When you’re done moving your data into a queryable state, you need to distribute it to one or more targets, depending on your use case. This can be done using tools such as Apache Airflow, which requires some expertise and coding, or you can develop your own orchestration tool by yourself using Spark.
Building Real-time ETL Pipelines in Upsolver
Let’s look at an example use case in which you want to turn your real-time streaming data from Kinesis into queryable data, and send it to Athena. We will walk you through the process of how you can do this in Upsolver in just 3 steps.
Step 1: Extract real-time streaming data from Kinesis
This step is also known as the ETL data ingestion process.

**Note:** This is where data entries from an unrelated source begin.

At the r²SCAN level, CaSc2O3 [P-3m1, #164] shows a cell volume per atom of 12 Å³/atom.

According to r²SCAN, SrRu2Te5 [Cmcm, #63] has a cell volume per atom of 28 Å³/atom.

At the r²SCAN level, InTi3N3 [P4/mmm] shows a cell volume per atom of 13 Å³/atom.

At the r2SCAN+U level, Mg4VO5 [I4/mmm, #139] shows a cell volume per atom of 9 Å³/atom.

According to r²SCAN, Mo3BN5 [P-1] has a cell volume per atom of 10 Å³/atom.

At the r2SCAN+rVV10 level, BaTaNS2 [P4mm, #99] shows a cell volume per atom of 21 Å³/atom.

According to r2SCAN+rVV10, YCrS3 [Pnma, #62] has a cell volume per atom of 19 Å³/atom.

According to r²SCAN, Fe2AlSn [P4/nmm, #129] has a cell volume per atom of 16 Å³/atom.

According to r2SCAN+U+rVV10, TiSbCO5 [C2/m, #12] has a cell volume per atom of 13 Å³/atom.

At the r²SCAN level, La2Pd3Ge [R-3m, #166] shows a cell volume per atom of 20 Å³/atom.

At the r²SCAN level, SrCrCoPdP3 [Pbcm, #57] shows a cell volume per atom of 17 Å³/atom.

At the r²SCAN level, Li2BeCl4 [Fddd] shows a cell volume per atom of 21 Å³/atom.

According to r²SCAN, Li7Mn4Te8 [P3m1, #156] has a cell volume per atom of 24 Å³/atom.

According to r2SCAN+rVV10, Ag3RuCl6 [P-31c, #163] has a cell volume per atom of 22 Å³/atom.

According to r2SCAN+rVV10, Zn2MnWS6 [P3] has a cell volume per atom of 20 Å³/atom.

At the r²SCAN level, SrZnGa2S5 [R-3c, #167] shows a cell volume per atom of 23 Å³/atom.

MnVP2 (space group Pmn21), (100) surface, 9.2 Å film by DFT-PBEsol (remark: doubtful) => workfunction 4.6 eV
Computed values

According to PET-OMAD-S (machine-learned potential), cubic ordered K<sub>0.5</sub>Na<sub>0.5</sub>ZnF<sub>3</sub> (Fm-3m) (at 6 GPa) has a volume of 12.2 Å3/atom.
[PET-OMat-S (machine-learned potential)] CaPd₂P₂ (space group No. 139): volume = 17 Å³/atom
[DFT-LDA] rock-salt hafnium nitride (space group No. 225): volume = 11 Å³/atom; vs experimental value: volume = 11.53 Å³/atom (diffraction)
[GFN1-xTB (tight binding)] zinc-blende indium phosphide, ε_biax = -2% in the (110) plane: volume = 26 Å³/atom; vs experimental value: unstrained InP (F-43m): volume = 25.03 Å³/atom (diffraction)
[GGA-PBE] TaWMoP₃ (space group No. 156): volume = 15 Å³/atom
[PET-OMAD-S (machine-learned potential)] zinc-blende BeS (space group F-43m): volume = 14 Å³/atom
[GGA-PBEsol] BeZnS₂ (space group No. 156), ε_biax = +3% in the (0001) plane: volume = 17 Å³/atom
[DFT-LDA] Sc₃SnC (space group No. 221): volume = 17 Å³/atom
[r2SCAN meta-GGA] fcc copper, uniaxial strain ε = +1% along [111]: volume = 11 Å³/atom; vs experimental value: unstrained Cu (Fm-3m): volume = 11.81 Å³/atom (diffraction)
[GGA-PBEsol] Mg3InC (space group Pm-3m): volume = 18 Å³/atom
[r2SCAN+SOC] NbMoN₂ (space group No. 194): volume = 10 Å³/atom
[DFT-LDA] B1 zirconium carbide, under an applied pressure of 1.5 GPa: volume = 12 Å³/atom; vs experimental value: ZrC (Fm-3m) at ambient pressure: volume = 12.98 Å³/atom (298 K, diffraction)
[PET-OMat-S (machine-learned potential)] Ge₂SiC (space group No. 115), ε_biax = -3% in the (001) plane: volume = 16 Å³/atom
[PET-OMat-S (machine-learned potential)] cubic BaF2 (space group Fm-3m), -3% biaxial strain in the (111) plane: volume = 20 Å³/atom; vs experimental value: unstrained BaF2 (Fm-3m): volume = 19.86 Å³/atom (diffraction)
[LDA+SOC] antifluorite lithium selenide: volume = 17 Å³/atom; vs experimental value: volume = 18.05 Å³/atom (diffraction)
[PBE+D3(BJ)] AgAu3 (space group P-3m1): volume = 17 Å³/atom
[GGA-PBE] rock-salt ScS (space group Fm-3m): volume = 18 Å³/atom; vs experimental value: volume = 17.23 Å³/atom (diffraction)
[r2SCAN meta-GGA] Nowotny–Juza lithium zinc nitride, under an applied pressure of 5 GPa: volume = 9 Å³/atom; vs experimental value: LiZnN (F-43m) at ambient pressure: volume = 9.67 Å³/atom (diffraction)
[GGA-PBEsol] Ti2PtAl (space group P4/mmm): volume = 16 Å³/atom
[r2SCAN meta-GGA] hcp Zn (space group P63/mmc): volume = 14 Å³/atom; vs experimental value: volume = 15.21 Å³/atom (diffraction)
[Tersoff (force field)] α-quartz silica, ε_biax = -0.5% in the (0001) plane: volume = 14 Å³/atom; vs experimental value: unstrained SiO2 (P3221): volume = 12.56 Å³/atom (298 K, diffraction)
[PET-OMat-S+D3(BJ) (machine-learned potential)] beta-zirconium nitride chloride, under an applied pressure of 3 GPa: volume = 16 Å³/atom; vs experimental value: ZrNCl (R-3m) at ambient pressure: volume = 17.29 Å³/atom (diffraction)
[SevenNet-l3i5 (machine-learned potential)] Cu2CdGeTe4 (space group I-42m): volume = 30 Å³/atom
[GGA-PBEsol] AlB2-type molybdenum diboride, under an applied pressure of 8 GPa: volume = 8 Å³/atom; vs experimental value: MoB2 (P6/mmm) at ambient pressure: volume = 8.14 Å³/atom (diffraction)
[GGA-PBE] NbMo (space group No. 221): volume = 17 Å³/atom
[r2SCAN meta-GGA] 1T-LiTiS2 (space group P-3m1), +0.8% biaxial strain in the (11-20) plane: volume = 16 Å³/atom; vs experimental value: unstrained LiTiS2 (P-3m1): volume = 16.03 Å³/atom (diffraction)
[LAK] MgZnSe₂ (space group No. 160): volume = 25 Å³/atom
[GGA-PBEsol] antifluorite potassium telluride: volume = 44 Å³/atom; vs experimental value: volume = 45.15 Å³/atom (diffraction)
[PBE+D3] indium (In) (space group No. 139), uniaxial strain ε = +1.2% along [100]: volume = 27 Å³/atom; vs experimental value: unstrained In (I4/mmm): volume = 26.14 Å³/atom (diffraction)
[r2SCAN meta-GGA] NaNCO (space group R3m), +2.4% biaxial strain in the (0001) plane: volume = 14 Å³/atom; vs experimental value: unstrained NaNCO (R3m): volume = 13.93 Å³/atom (diffraction)
[GGA-PBEsol] WMoSi₄ (space group No. 65): volume = 13 Å³/atom
[GGA-PBEsol] B₃PN₂ (space group No. 44): volume = 8 Å³/atom
[GGA-PBEsol] CuRu3 (space group P-6m2): volume = 13 Å³/atom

DFT results

low-density non-crystalline InGaZnO$_{4}$ (mass density 5.53 g/cm³), O atom (bonded to 3 In and 1 Zn; 2.56 Å from the defect) at an O vacancy holding one H (charge +1; as H on metal; the missing O was bonded to 1 In and 2 Zn; nearest metals Zn at 1.5 Å, Zn at 1.6 Å, In at 2.5 Å, Ga at 2.9 Å and Zn at 3.4 Å) | r2SCAN (remark: not checked against measurements; a learned potential made the glass; without the cell's charged background, about 0.2 eV higher per unit of positive charge; with the core hole its sign may differ) | initial-state ΔBE(O 1s) vs. the O mean in the defect-free film: 0.41 eV | defect-induced initial-state shift in the O 1s binding energy of the same atom: 0.14 eV
non-crystalline SiC hydrogenated to 42 at.% H (cell formula Si$_{40}$C$_{44}$H$_{60}$), one CO molecule | r²SCAN on r²SCAN+rVV10 geometries (remark: not checked against measurements; the glass is a bond-switching model; for the intact gas, which may also react with the glass; in some cells a lower path may be missing) | activation energy for permeation, from the gas phase to the top of the easiest path through the glass (median of 5 cells): 2.00 eV | overall diffusion barrier along the optimal minimum-energy path (MEP) through the glass, referenced to the lowest-energy site (5-cell median): 1.62 eV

Computed values

SnCu4Sr2Ge3 (P-4m2), neutral Cu vacancy defect (VCu) (site 2 of 3), pure-element reservoirs, 30-atom supercell
functional: PET-OMat-S (machine-learned potential)
ΔE_f: 0.86 eV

When Sc3InN (100) [Pm-3m]/zirconium carbide (100) [Fm-3m] is calculated with r2SCAN+rVV10, the interface separation energy is 2.19 J/m², the shortest film–substrate distance is 2.29 Å and the ΔΦ (Sc3InN relative to ZrC) is -0.707 eV.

Calculated properties

compound; space group; system; functional; elastic strain energy [meV/atom]; mean biaxial stress (tension positive) [GPa]
WRu₄NiAl₂; R3̄m; +2.4% (101̄0) biaxial strain; PET-OMAD-S (machine-learned potential); 18.86; 9.147
In2AlGaSe4; P1; -1.6% biaxial strain in the (010) plane; PET-OMAD-S (machine-learned potential); 2.310; -0.905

Computed values

B2Ga3Sb5 [Imm2]
functional: DFT-HSE06
calculated band-gap energy: 0.6 eV

NbRhTaTi [F-43m]
functional: DFT-HSE06
calculated band-gap energy: 0.0 eV

Nb3C2 [P-3m1]
functional: DFT (LDA)
calculated band-gap energy: 0.0 eV

LiGaO2 [I-42d]
functional: OFR2
calculated band-gap energy: 3.3 eV
measured: LiGaO2 (orthorhombic, Pna21): band gap 5.6 eV

MgRhTiTl [F-43m]
functional: optB88-vdW
calculated band-gap energy: 0.4 eV

Al7Ir [Cmmm]
functional: HISS
calculated band-gap energy: 0.0 eV

BaBr2I2Sr [Pmn21]
functional: r²SCANh
calculated band-gap energy: 4.6 eV

orthorhombic-II HfO2, (001) in-plane biaxial strain of +1.2%
functional: evGW0@r²SCAN
calculated band-gap energy: 5.0 eV
measured: unstrained HfO2 (monoclinic, P21/c): band gap 5.7 eV

Sc3GaO6 [P-3m1], on the lattice of Sc3InO6
functional: SCAN
calculated band-gap energy: 2.6 eV

HfTiZn4 [F-43m]
functional: PBEsol+DMFT
calculated band-gap energy: 0.0 eV

CdSeTe2Zn2 [P2], -1.2% uniaxial strain parallel to [010]
functional: DFT-PBEsol
remark: doubtful: the gap is so narrow that the bands may be crossed or inverted
calculated band-gap energy: 0.1 eV

CuPd2Zn [P-1]
functional: SG4
calculated band-gap energy: 0.0 eV

LuNbSi [P4/nmm]
functional: PBEsol+DMFT
calculated band-gap energy: 0.0 eV

CGe8Sn3 [P3m1]
functional: DFT-PBEsol
calculated band-gap energy: 0.0 eV

BaCd2Pb3S6 [C2/m]
functional: DFT-PBEsol
calculated band-gap energy: 0.9 eV

diamond-cubic Ge [Fd-3m]
functional: GFN1-xTB (tight binding)
calculated band-gap energy: 0.0 eV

Simulation summary

Sr3CdF8 (Pm-3m, No. 221) by PBE (remark: without LO-TO splitting) -> highest phonon wavenumber at q = 0 (without LO–TO splitting) 351 cm⁻¹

Simulation summary

Within r2SCAN+rVV10, SrAt2 (P-3m1) is found to have a rms displacement at 298 K (Sr, c) of 0.216 Å, a rms displacement at 298 K (Sr, perpendicular to c) of 0.153 Å, a rms displacement at 298 K (At, c) of 0.170 Å and a rms displacement at 298 K (At, perpendicular to c) of 0.182 Å. Within HSE06 with spin–orbit coupling, holes in SrCa2As2 (P-3m1) is found to have a Seebeck coefficient at 900 K (doping 1e+18 per cm³) of 687 μV/K, a Seebeck coefficient at 900 K (doping 1e+19 per cm³) of 490 μV/K, a Seebeck coefficient at 900 K (doping 1e+20 per cm³) of 298 μV/K and a Seebeck coefficient at 900 K (doping 1e+21 per cm³) of 145 μV/K. Ga2MgTe2Se2 (C2) was studied in r2SCAN and r2SCAN+rVV10 (remark: signs depend on the cell's orientation), where its Pockels coefficient (r12) equals 4.30 pm/V, its Pockels coefficient (r43) equals -4.17 pm/V, its Pockels coefficient (r61) equals 3.89 pm/V, its Pockels coefficient (r32) equals -3.33 pm/V, its Pockels coefficient (r52) equals 0.77 pm/V and its Pockels coefficient (r41) equals 0.75 pm/V. Within HSE, TiCr2NiO6 (R3) is found to have an electronic permittivity of 5.31, a refractive index of 2.30, a birefringence of 0.026, a reflectance below the gap of 0.156 and an electronic polarisability of 13.9 Å³ per formula unit. Within r2SCAN+rVV10, MnP2S6 (C2) (remark: may be too low, without LO-TO splitting) is found to have a highest phonon frequency of 594 cm-1. Within HSE06 with spin–orbit coupling, conduction electrons in ScCu2YO2Se2 (P4mm) is found to have a Seebeck coefficient at 600 K (doping 1e+18 per cm³) of -638 μV/K, a Seebeck coefficient at 600 K (doping 1e+19 per cm³) of -440 μV/K, a Seebeck coefficient at 600 K (doping 1e+20 per cm³) of -245 μV/K and a Seebeck coefficient at 600 K (doping 1e+21 per cm³) of -79 μV/K. NbO2 (C2/m) (at T = 600 K) was studied in r²SCAN, where its lattice thermal conductivity equals 5.2 W/(m K), its isotopically pure lattice thermal conductivity equals 5.2 W/(m K), its lattice thermal conductivity in 100 nm grains equals 3.8 W/(m K), its lattice thermal diffusivity equals 1.8 mm²/s, its isochoric heat capacity equals 2.83 MJ/(m³ K) and its heat capacity weighted anharmonic linewidth percent of frequency equals 2.9. GePO4F (Pnma) was studied in r²SCAN (remark: without LO-TO splitting), where its highest zone-center phonon frequency equals 1210 cm-1. Conduction electrons in GeAsTe3 (P-31m) was studied in HSE06 with spin–orbit coupling, where its Seebeck coefficient at 900 K (doping 1e+18 per cm³) equals -231 μV/K, its Seebeck coefficient at 900 K (doping 1e+19 per cm³) equals -307 μV/K, its Seebeck coefficient at 900 K (doping 1e+20 per cm³) equals -183 μV/K and its Seebeck coefficient at 900 K (doping 1e+21 per cm³) equals -85 μV/K. Within r2SCAN+U, beta-NiB4O7 (at T = 300 K) is found to have a lattice thermal conductivity within one 100 nm grain (a) of 13 W/(m K), a lattice thermal conductivity within one 100 nm grain (b) of 15 W/(m K) and a lattice thermal conductivity within one 100 nm grain (c) of 19 W/(m K). Within r2SCAN+rVV10, Ca3TeS2 (P-3m1) (at 300 K) is found to have a lattice thermal conductivity (a) of 7.1 W/(m K), a lattice thermal conductivity (b) of 7.1 W/(m K) and a lattice thermal conductivity (c) of 5.6 W/(m K). Within HSE06 with spin–orbit coupling, holes in Tl2Te3 (C2/c) is found to have a Seebeck coefficient at 600 K (doping 1e+18 per cm³) of 597 μV/K, a Seebeck coefficient at 600 K (doping 1e+19 per cm³) of 416 μV/K, a Seebeck coefficient at 600 K (doping 1e+20 per cm³) of 237 μV/K and a Seebeck coefficient at 600 K (doping 1e+21 per cm³) of 98 μV/K.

the monoclinic Co2GaAs(100) surface (space group P21) (9.3 Å film) was studied in PBE, where its average distance from each atom to its closest neighbor equals 2.324 Å, its z_max − z_min of the slab's atomic positions equals 8.752 Å and its shortest nearest-neighbor distance equals 2.255 Å.
the hexagonal CsLuS2(11-20) surface (space group P63/mmc) (5.9 Å film) was studied in HSE06@PBE, where its ionization potential equals 4.50 eV.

Within GGA-PBEsol, CdHg3Mg4S2Se6 [Cm] (+1% uniaxial strain along [010]) (remark: doubtful: the gap is so narrow that the bands may be inverted) is found to have a harmonic mean of the directional hole effective masses of 0.146 m₀. Within LAK, Si2N2O [Cmc21] (+3.6% shear strain between [100] and [010]) is found to have an electron effective mass m* of 0.48 m₀. Within HSE, trigonal As2CoO6 [P-31m, No. 162] is found to have a maximum atom-resolved spin moment of 2.769 Bohr magnetons. As measured, it has an ordered moment of 2.66 μB (for Co, low-temperature neutron powder diffraction). trigonal hafnium cobalt nickel silicide Hf3Co2NiSi3 [P3m1, No. 156] was studied in MACE-MPA-0 (machine-learned potential), where its B_0 equals 143 GPa.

DFT results

| Compound | Symmetry | System | Functional | Remark | Result |
|---|---|---|---|---|---|
| tetragonal Al1 Zr2 | I4/mcm, #140 | - | mBEEF | - | density of states within about 0.2 eV of the Fermi level 1.060 states/eV per atom |
| cubic Co6 Nb1 Ta1 | Fm3̄m, #225 | - | DFT-HSE06 | - | density of states within about 0.2 eV of the Fermi level 0.362 states/eV per atom; shear modulus (Hill average) 166.9 GPa; Young's modulus (Hill average) 416.4 GPa; elastic constant C11 444.2 GPa; elastic constant C12 190.3 GPa; elastic constant C44 200.4 GPa |
| tetragonal Al1 Ni6 Zr1 | P4/mmm, #123 | - | DFT-r2SCAN | - | density of states within about 0.2 eV of the Fermi level 0.695 states/eV per atom |
| Au5Al3 | Cmmm | - | WC | - | density of states within about 0.2 eV of the Fermi level 0.236 states/eV per atom |
| V8Rh | I4/mmm | +2.4% uniaxial strain along [001] | HSEsol | - | density of states within about 0.2 eV of the Fermi level 0.727 states/eV per atom; energy relative to the unstrained cell 6.273 meV/atom; uniaxial stress, positive in tension 6.872 GPa |
| trigonal Ag1 Ga2 Pt2 | P3̄m1, #164 | fixed Pt₂ZnGa₂ cell | WC | - | density of states within about 0.2 eV of the Fermi level 0.320 states/eV per atom |
| Y3AlN | Pm-3m | +0.8% biaxial strain in the (111) plane | DFT-PBEsol | - | density of states within about 0.2 eV of the Fermi level 0.388 states/eV per atom; Drude plasma energy (mean over directions) 3.191 eV; Drude plasma energy (in the basal plane) 3.188 eV; Drude plasma energy (along c) 3.197 eV; resistivity times mean free path, ρλ (mean over directions) 22.39 10⁻¹⁶ Ω m²; resistivity times mean free path, ρλ (in the basal plane) 22.36 10⁻¹⁶ Ω m² |
| cubic F6 Nb1 Zr1 | Fm3̄m, #225 | - | WC | doubtful: a missing or small moment may come from starting with too little spin, or none | density of states within about 0.2 eV of the Fermi level 1.050 states/eV per atom |
| rhombohedral C3 Ti4 | R3m, #160 | - | DFT-r2SCAN | - | density of states within about 0.2 eV of the Fermi level 0.574 states/eV per atom |
| rhombohedral Ge1 Si2 Sn2 | R3̄m, #166 | +1.6% isotropic strain within the (0001) plane | r2SCAN+SOC | - | density of states within about 0.2 eV of the Fermi level 0.074 states/eV per atom; energy relative to the unstrained cell 5.167 meV/atom; mean in-plane stress, positive in tension 2.008 GPa |
| rhombohedral Al4 Pt1 | R3̄m, #166 | - | WC | - | density of states within about 0.2 eV of the Fermi level 0.389 states/eV per atom |
| tetragonal Pd3 V2 | I4/mmm, #139 | - | r2SCAN+rVV10 | - | density of states within about 0.2 eV of the Fermi level 0.964 states/eV per atom |
| orthorhombic Ag1 Al3 Ti2 | Cmmm, #65 | -1.5% isotropic strain within the (010) plane | DFT-r2SCAN | - | density of states within about 0.2 eV of the Fermi level 0.445 states/eV per atom; energy relative to the unstrained cell 5.000 meV/atom; mean in-plane stress, positive in tension -3.465 GPa |
| orthorhombic dicobalt nitride | Pnnm, #58 | +5.4% [010]/[100] shear strain | DFT-r2SCAN | - | density of states within about 0.2 eV of the Fermi level 0.792 states/eV per atom; energy relative to the unstrained cell 12.34 meV/atom; shear stress 8.256 GPa |
| delafossite PdCoO2 | R-3m | +2.4% biaxial strain in the (0001) plane, other dimensions held | vdW-DF2 | - | density of states within about 0.2 eV of the Fermi level 0.276 states/eV per atom; mean Fermi velocity 3.337 10⁵ m/s; energy relative to the unstrained cell 13.80 meV/atom; mean in-plane stress, positive in tension 7.766 GPa |
| tetragonal Mo1 Ru1 W1 | P4/nmm, #129 | - | DFT-HSE06 | - | density of states within about 0.2 eV of the Fermi level 0.444 states/eV per atom |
Simulation summary

* Bi (Pnma), started as P21/m: PBEsol+D3 (remark: doubtful: the k-mesh, or the interpolation on it, may be too coarse) electronic density of states near the Fermi level (within about 0.2 eV) 0.449 states/eV per atom, average Fermi velocity 6.115 10⁵ m/s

{"compound": "NbCoSn", "space_group": "F-43m", "method": "DFT-r2SCAN", "net moment [μB/atom]": 0.00}
{"compound": "Ba2GdMoO6", "space_group": "C2/m", "method": "r²SCAN+U", "net moment [μB/atom]": 0.00}
{"compound": "spinel ZnCo2O4", "method": "r²SCAN+U", "net moment [μB/atom]": 0.00}
{"compound": "NiAs-type NiTe", "space_group": "P63/mmc", "method": "DFT-r2SCAN", "remark": "the magnetic order is undecided", "net moment [μB/atom]": 0.00}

Calculated properties

formula & space group & theory & remark & result & experiment \\
\hline
Ti3Al & P63/mmc & GGA-PBEsol & - & magnetic moment per atom 0.0 μB per atom & - \\
Cr$_7$Mg$_5$O$_{16}$ & C222$_1$ & r²SCAN & the magnetic order is undecided & maximum atomic magnetic moment μ$_{max}$ 2.41 μB; magnetization 0.32 T; ferromagnetic stabilization energy relative to the lowest competing magnetic order -15.7 meV per magnetic atom & - \\
ordered W$_{0.5}$Mo$_{0.5}$O$_3$ & Pmn2$_1$ & r2SCAN+D4 & - & calculated density 6.23 g/cm^3; energy above the convex hull of competing phases 54 meV atom⁻¹ & - \\
Sc$_3$As & Pnma & r²SCAN & - & bulk modulus K 74 GPa & - \\
Ta$_{48}$Ge$_{15}$Sb & P1 & r²SCAN & - & calculated density 14.79 g/cm^3; energy above the convex hull of competing phases 13 meV atom⁻¹; cohesive energy E$_c$ 7.22 eV/atom; N(E$_F$) 0.48 per eV per atom & - \\
ordered Ge$_{0.75}$Si$_{0.25}$O$_2$ & P3$_1$21 & HSE & - & computed smallest direct band-gap energy E$_g$,dir 5.88 eV & - \\
ordered LiSr$_{0.5}$Ca$_{0.5}$GaN$_2$ & P2$_1$/c & r²SCAN & - & volume per atom 12 Å³/atom & - \\
InCsAs & Immm & r2SCAN+rVV10 & - & volume per atom 38 Å³/atom & - \\
CaHfB$_2$O$_6$ & R$\bar{3}$ & r²SCAN & - & self-trapping energy E$_{ST}$ of a hole 0.83 eV; STH level depth 2.23 eV & - \\
ordered GeSe$_{0.5}$S$_{0.5}$ & P2$_1$/m & r2SCAN+rVV10 & - & computed energy gap 1.2 eV & GeSe0.5S0.5 (alloy, Pnma): band gap 1.38 eV (polarised absorption and photoreflectance) \\
WLiO$_3$ & R3c & r²SCAN & - & bulk modulus K 143 GPa & - \\
Ta$_3$S$_2$ & Aem2 & r²SCAN & - & computed energy gap 0.0 eV & - \\
SnSe2 & C2/m & r2SCAN+rVV10 & - & rigidity modulus 19 GPa; E 50 GPa & - \\
WB$_6$O$_{12}$ & R$\bar{3}$ & an optimally tuned hybrid (PBE-based, with a spin-orbit correction) & - & computed smallest vertical gap minus fundamental gap at the optimally tuned hybrid level 0.20 eV & - \\
Sb4Se3 & R-3m & r2SCAN+D4 & - & calculated density 5.98 g/cm^3; energy above the convex hull of competing phases 24 meV atom⁻¹; N(E$_F$) 0.07 per eV per atom & - \\
Li3Sn7Te10 & P4/mmm & r²SCAN & - & rigidity modulus 17 GPa; E 45 GPa & - \\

Simulation summary

RPBE//rev-vdW-DF2 gives the reaction CO2* → CO* + O* on Mo/N-terminated β-Mo2N(001) (remark: the barrier may be too low, as DFT didn't follow the whole path) a barrier height from the adsorbed reactant to the transition state of 0.64 eV and a TS energy vs. gas-phase reactant of -0.31 eV.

| compound | symmetry | system | theory | result |
|---|---|---|---|---|
| T′-La2CuO4 | I4/mmm | +3% biaxial strain in the (110) plane, other dimensions held | AM05 | density of states within about 0.2 eV of the Fermi level 0.141 states/eV per atom |
| Mg$_{2}$SbN | No. 166 | - | PBEsol | density of states within about 0.2 eV of the Fermi level 0.132 states/eV per atom; shear modulus (Hill average) 38.25 GPa; Young's modulus (Hill average) 98.60 GPa; elastic constant C11 192.2 GPa; elastic constant C12 66.19 GPa; elastic constant C13 15.09 GPa |
| Ti2AlCu | P4/mmm | on the lattice of Ti2AlAg | optB86b-vdW+SOC | density of states within about 0.2 eV of the Fermi level 1.290 states/eV per atom; largest spin moment on one atom 0.002 μB |
| Ge3Si2C | P3m1 | +1% biaxial strain in the (10-10) plane, other dimensions held | LDA | density of states within about 0.2 eV of the Fermi level 0.097 states/eV per atom; energy relative to the unstrained cell 2.452 meV/atom; mean in-plane stress, positive in tension 2.373 GPa |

First-principles data

crystal; space group; case; functional; remark; result; experiment
MoVSn₂S₈; C2/m; -; MACE-MPA-0 (machine-learned potential); without LO-TO splitting; highest optical phonon frequency at Γ 307 cm^-1; -
VN; Fm3̄m; -; r²SCAN; -; average volume per atom 8.6 Å^3/atom; volume 8.77 Å³/atom (diffraction)
SnBeS₂; P6̄m2; -; PW91; doubtful: it includes the strain energy of another functional's geometry; formation energy per atom -0.58 eV per atom; -
PbZn₄S₅; I4̄m2; -; GGA-PBEsol; -; calculated Eg (direct) 1.631 eV; -
IrRhAl₂; P4/mmm; -; LDA; -; lowest zone-centre optic mode frequency (negative when imaginary) 125.8 cm^-1; -
BaAl₂ZrO₆; P4/mmm; -; GGA-PBEsol; -; formation energy per atom -2.98 eV per atom; -
NbBiO5; Cc; -; SevenNet-l3i5 (machine-learned potential); without LO-TO splitting; highest optical phonon frequency at Γ 861 cm^-1; -
Sn₃SiO₈; Cmmm; uniaxial strain ε = +3% along [001]; HSE06@PBE; -; calculated electronic band gap 2.51 eV; -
[PBEsol] AuCu₂Sn₃ in R3̄: calculated band-gap energy = 0.00 eV
[HISS+SOC] ScTaO₄ (scandium tantalate) in P2/m, atomically thin sheet, 2L: calculated band-gap energy = 5.89 eV
[r2SCAN] Ti₄CrN₄ in I4/m: calculated band-gap energy = 0.00 eV
[BEEF-vdW] Y₃Co(001) slab in Pnma, t_film = 9.3 Å: calculated band-gap energy = 0.00 eV [experiment: bulk Y3Co (Pnma): band gap 0 eV (a metal, no gap)]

We load the real-time streaming data from Kinesis to Upsolver’s data lake. The data is stored in Amazon S3.
Step 2: Transform the data into a queryable state (using the UI or SQL)
This step is also known as the ETL transformation phase. During this stage, we transform the raw data into queryable data that we can query in Athena. Upsolver offers a visual interface from which you can map the fields from your raw data to columns in your Athena table.
Upsolver also enables you to work with nested data in the same manner.
If you are used to working with SQL, Upsolver enables you to switch between SQL/UI modes and develop your transformations in SQL as well. Read more about that on our blog.
Step 3: Load the transformed data to Athena
Upsolver ETLs are automatically orchestrated whether you run them continuously or on specific time frames. This means there is no need to write orchestration code in Apache Spark or Airflow.
An Upsolver ETL to Athena creates Parquet files on S3 and a table in the Glue Data Catalog. During this process, Upsolver will convert the event files into optimized Apache Parquet and merge small files for optimal performance. When this process is complete, the table you’ve created will instantly be available to query in Athena.
With that – we’re done. We’ve built a continuous ETL pipeline that ingests, transforms, and delivers structured data for analytics, and can easily be duplicated or modified to fit changing needs.